According to the text on liquidity and capital resources below, how much working capital would there have been at December 31, 2011, if inventories had been valued at their current replacement cost?

** Opening DOCUMENT EXTRACT block **

Liquidity and Capital Resources

 

Liquidity

 

Cash generated from operations and borrowings under our $550 million of credit facilities are our primary sources of liquidity. At December 31, 2011, we had net working capital deficit of $29 million and available borrowing

 

51


Table of Contents

capacity under the credit facilities of $550 million. The primary driver of the working capital deficit is an increase in current liabilities related to $250 million of 7.25 percent Senior Notes, which matured and were repaid in February 2012. Our working capital position reflects crude oil and refined products inventories based on historical costs under the last-in, first-out (“LIFO”) method of accounting. If the inventories had been valued at their current replacement cost, we would have had working capital of $167 million at December 31, 2011. We periodically supplement our cash flows from operations with proceeds from debt and equity financing activities.

** Closing DOCUMENT EXTRACT block **
** Opening DATA SECTION block **

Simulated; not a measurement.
{"formula": "Li8N2Te", "space_group": "I4_1md", "property": "point defect", "of": {"defect": "interstitial Te"}, "method": {"name": "HSE06 supercell at one k-point, with the atoms held where r²SCAN left them after a search in PBEsol, and corrected for its size", "program": "VASP 6.6.1, with our DFT code for the band gap and the permittivities, and pydefect 0.10.1 for the correction"}, "notes": ["Charges from 0 to −2 were calculated, in a supercell of 88 atoms whose images lie 10.1 Å apart. There, at one mean-value k-point, away from Γ, VASP relaxed twelve defect structures with PBEsol, and then, with r²SCAN, the best at each charge that the defect held. A relaxation stops, often at its first step in the second functional, once it is predicted to gain under 4 meV more in the first or 8 meV in the second, and that gain is counted. One that runs out of steps may have up to 50 meV left. The size correction (after Kumagai and Oba) uses a static permittivity of 14.9 to 15.2 by axis.", "Each charge's spin was chosen at a k-point that splits degenerate levels, and in PBEsol unless another came close there, so a higher one may be the true one. Only its likeliest places were calculated, so a lower one may have been missed. Only the nearest neighbours are listed, so longer bonds may be left out.", "The remaining notes are on the crystal's structure and ground state.", "The gap in r²SCAN is typically 20 to 30% too narrow, by our tests."], "caution": "Some of these results are doubtful; see the notes after them.", "values": {"host_band_gap_eV": 3.39, "stable_charges": [0, -1, -2], "further_charges_may_be_stable": true, "transition_levels": [{"charges": "0/-1", "above_valence_band_eV": 2.14, "below_conduction_band_eV": 1.25}, {"charges": "-1/-2", "above_valence_band_eV": 2.23, "below_conduction_band_eV": 1.16}]}, "structure": {"cell": {"a": 7.167, "c": 10.191}, "sites": [["Li", "4a", 0, 0, 0], ["Li", "4a", 0, 0, 0.4178], ["Li", "8b", 0, 0.1542, 0.1845], ["Li", "16c", 0.1861, 0.2456, 0.5476], ["N", "8b", 0, 0.269, 0.3759], ["Te", "4a", 0, 0, 0.7296]], "relaxed_in": "r²SCAN", "starting_structure": "a calculated one from the Materials Project"}, "ground_state": {"method": "r²SCAN", "program": "our DFT code", "energy_above_hull_meV_per_atom": 0, "magnetic_order": "none"}, "notes_on_the_results": {"notes": ["VASP then ran HSE06 on four of the defect's structures and on the perfect cell, with the atoms held. Those are the states that were stable in r²SCAN or might become so, and the hybrid hasn't tested any other charge. The valence-band top is the perfect cell's highest level, moved by r²SCAN's step from its k-point to the true top, and the gap of 3.4 eV is HSE06's by our DFT code. These values leave out spin–orbit coupling, which narrows the ground state's gap by 0.04 eV.", "As the Fermi level rises through the gap, the defect's charge goes from 0 to −1, then −2. (0/−1) lies 2.14 eV above the valence-band top and 1.25 eV below the conduction-band bottom. (−1/−2) lies 2.23 eV above the valence-band top and 1.16 eV below the conduction-band bottom. No positive state was found to be stable in the gap.", "Counting from the valence-band top, the study from r²SCAN's energies, in the same gap, has (0/−1) at 2.17 eV; (−1/−2) at 2.35 eV.", "At a charge of −2, it has 7 Li at 2.53 to 2.96 Å, and one Te atom has moved 1.5 Å away from it. At a charge of −1, with one unpaired electron and 67% of the atoms' spin on two Te, it has 7 Li at 2.54 to 2.98 Å and 1 Te at 2.87 Å, and one Te atom has moved 1.5 Å away from it. At a charge of 0, it has 7 Li at 2.51 to 2.87 Å and 1 Te at 2.76 Å, and one Te atom has moved 1.1 Å away from it.", "At a charge of 0, HSE06 leaves a force of 0.7 eV/Å, net of any in the perfect cell, on an atom, so that state might gain up to some tenths of an eV by relaxing.", "No run was made at a positive charge, since the search stops where PBEsol shows no level of the defect's own for more holes, so such a state isn't ruled out.", "The charge −1 is stable by only 0.04 eV, which is within this method's error, so it may not be stable at all. HSE06 often makes so wide a gap too narrow, by a few tenths of an eV or, in the widest, by over 2 eV, so levels may lie further from one edge or both than is given, and one just inside the true gap may be missed."], "on_the_method": {"known_error": "This sort of defect wasn't checked systematically, but donors' levels deeper than 0.1 eV were 0.3 eV from measured ones on average, and anion vacancies' 0.5 eV."}}, "run_times": {"this_property": ["Our DFT code, r²SCAN single point (22 atoms, 75 k-points): 12 s on 4 vCPUs (AMD EPYC).", "Our DFT code, HSE06 single point with band energies (22 atoms, 75 k-points, bands at 4 k-points): 1.8 min on 16 vCPUs (AMD EPYC).", "Our DFT code, r²SCAN single point with band energies (22 atoms, 75 k-points, bands at 4 k-points): 11 s on 4 vCPUs (AMD EPYC).", "Our DFT code, r²SCAN DFPT Γ-point phonons, permittivity and Born charges with their ground state (22 atoms, 75 k-points, further k-points of its own for the field's response): 39 s on 16 vCPUs (AMD EPYC).", "pydefect, finite-size charge corrections, 15 runs: 2 to 7 s each on 4 vCPUs (AMD EPYC), summing to 53 s.", "Its runs, timed or not, include those on the perfect crystal, and the semilocal search for the defect's structures."]}}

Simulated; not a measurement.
{"formula": "PtAuSb", "space_group": "C2/m", "property": "relaxed structure and formation energy", "method": {"name": "r²SCAN", "program": "our DFT code", "known_error": "On compounds other than oxides and halides in our tests, it missed measured formation enthalpies by 0.06 eV per atom and volumes by 1.6% on average. Its competing phases and elements may have used any of our builds. Put on one zero, their energies agreed within 0.13 meV per atom in nine of ten, but about one magnetic run in fifty ended in another state."}, "notes": ["A learned potential took the relaxation's first steps, and DFT finished it. No distortion of lower symmetry was looked for, except any that an order of spins or orbitals brings, so the crystal may be unstable against one.", "The values with spin–orbit coupling rest on a further run, with no atom moved. All the others leave it out. In our tests on six compounds, our DFT code and VASP differed by 0.01 eV per atom on average in the coupling's effect on the formation energy.", "The hull is built from a list of measured and predicted phases of these elements, in the same method. Most of those were relaxed by a learned potential and then loosely by DFT, which in a few left the potential's cell as it was.", "In our tests the cohesive energies of 22 transition metals missed by 0.4 eV per atom on average, and a compound carries its elements' errors in proportion.", "The states at the Fermi level are averaged over about 0.1 eV.", "The formation energy is relative to fcc Pt, fcc Au and rhombohedral Sb.", "Our list of phases has no other structure of this formula, so none was compared."], "structure": {"cell": {"a": 12.039, "b": 3.81, "c": 5.449, "beta": 109.5}, "sites": [["Pt", "4i", 0.1399, 0, 0.1721], ["Au", "4i", 0.4775, 0, 0.2375], ["Sb", "4i", 0.1931, 0, 0.6967]], "relaxed_in": "r²SCAN", "before_relaxation": {"source": "a calculated one from the Alexandria database", "space_group": "C2/m", "cell": {"a": 12.121, "b": 3.843, "c": 5.539, "beta": 110.8}, "sites": [["Pt", "4i", 0.1372, 0, 0.1686], ["Au", "4i", 0.4762, 0, 0.2377], ["Sb", "4i", 0.194, 0, 0.6937]]}}, "values": {"formation_energy_eV_per_atom": -0.182, "energy_above_hull_meV_per_atom": 112, "cohesive_energy_eV_per_atom": 4.06, "band_gap_eV": 0.0, "states_at_fermi_level_per_eV_per_atom": 0.38, "unenhanced_sommerfeld_coefficient_mJ_per_K2_per_mol_of_atoms": 0.91, "density_g_per_cm3": 14.49, "volume_Å3_per_atom": 19.63, "magnetic_order": "none", "formation_energy_with_spin_orbit_eV_per_atom": -0.155, "band_gap_with_spin_orbit_eV": 0.0, "states_at_fermi_level_with_spin_orbit_per_eV_per_atom": 0.39, "dimensions_of_bonding": 3, "is_polar": false, "nearest_neighbours_Å": {"Pt–Sb": 2.69, "Au–Au": 2.73}, "neighbours": {"Pt": "4 Sb (2 at 2.69, 1 at 2.71 and 1 at 2.87 Å) and 4 Au (2 at 2.84 and 2 at 2.92 Å)", "Au": "2 Au at 2.73 and 2.82 Å, 4 Pt (2 at 2.84 and 2 at 2.92 Å) and 2 Sb at 2.91 Å", "Sb": "4 Pt (2 at 2.69, 1 at 2.71 and 1 at 2.87 Å) and 2 Au at 2.91 Å"}, "shortest_distances_of_other_pairs_Å": {"Pt–Pt": 3.26, "Sb–Sb": 3.47}, "lowest_mixture_of_other_formulas": [{"formula": "Pt3Sb2", "space_group": "R32", "share_of_atoms": 0.417, "formation_energy_eV_per_atom": -0.387, "structure_is_from": "our own calculations"}, {"formula": "Au", "share_of_atoms": 0.333}, {"formula": "PtSb2", "space_group": "Pa-3", "share_of_atoms": 0.25, "formation_energy_eV_per_atom": -0.53, "structure_is_from": "the Materials Project"}], "energy_above_that_mixture_meV_per_atom": 112}, "notes_on_the_results": {"notes": ["No lower state came from starting with parallel spins."]}, "run_times": {"relaxation_and_ground_state": ["The learned potential PET-MAD, first guess at the structure, which DFT may not use (6 atoms): 11 s on 4 vCPUs (AMD EPYC).", "Our DFT code, r²SCAN single point, 5 runs (6 atoms): from 12 s (80 k-points, spin-polarised) to 42 s (800 k-points) on 4 vCPUs (Intel Xeon), summing to 1.9 min.", "Our DFT code, r²SCAN relaxation, 2 runs (6 atoms): 8 s (800 k-points, 5 steps) and 9 s (360 k-points, 6 steps) on 16 vCPUs.", "Our DFT code, r²SCAN single point with band energies (6 atoms, 420 k-points, bands at 524 k-points): 8 s on 16 vCPUs (Intel Xeon).", "Our DFT code, r²SCAN single point with density of states (6 atoms, 243 k-points, 1,944-point k-mesh for the density of states): 7 s on 16 vCPUs (Intel Xeon).", "Our DFT code, r²SCAN+SOC single point with density of states (6 atoms, 243 k-points, 1,944-point k-mesh for the density of states): 28 s on 16 vCPUs (Intel Xeon).", "Together these used 24 vCPU-minutes."]}}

** Closing DATA SECTION block **

[WRITTEN SOLUTION]
$167 million.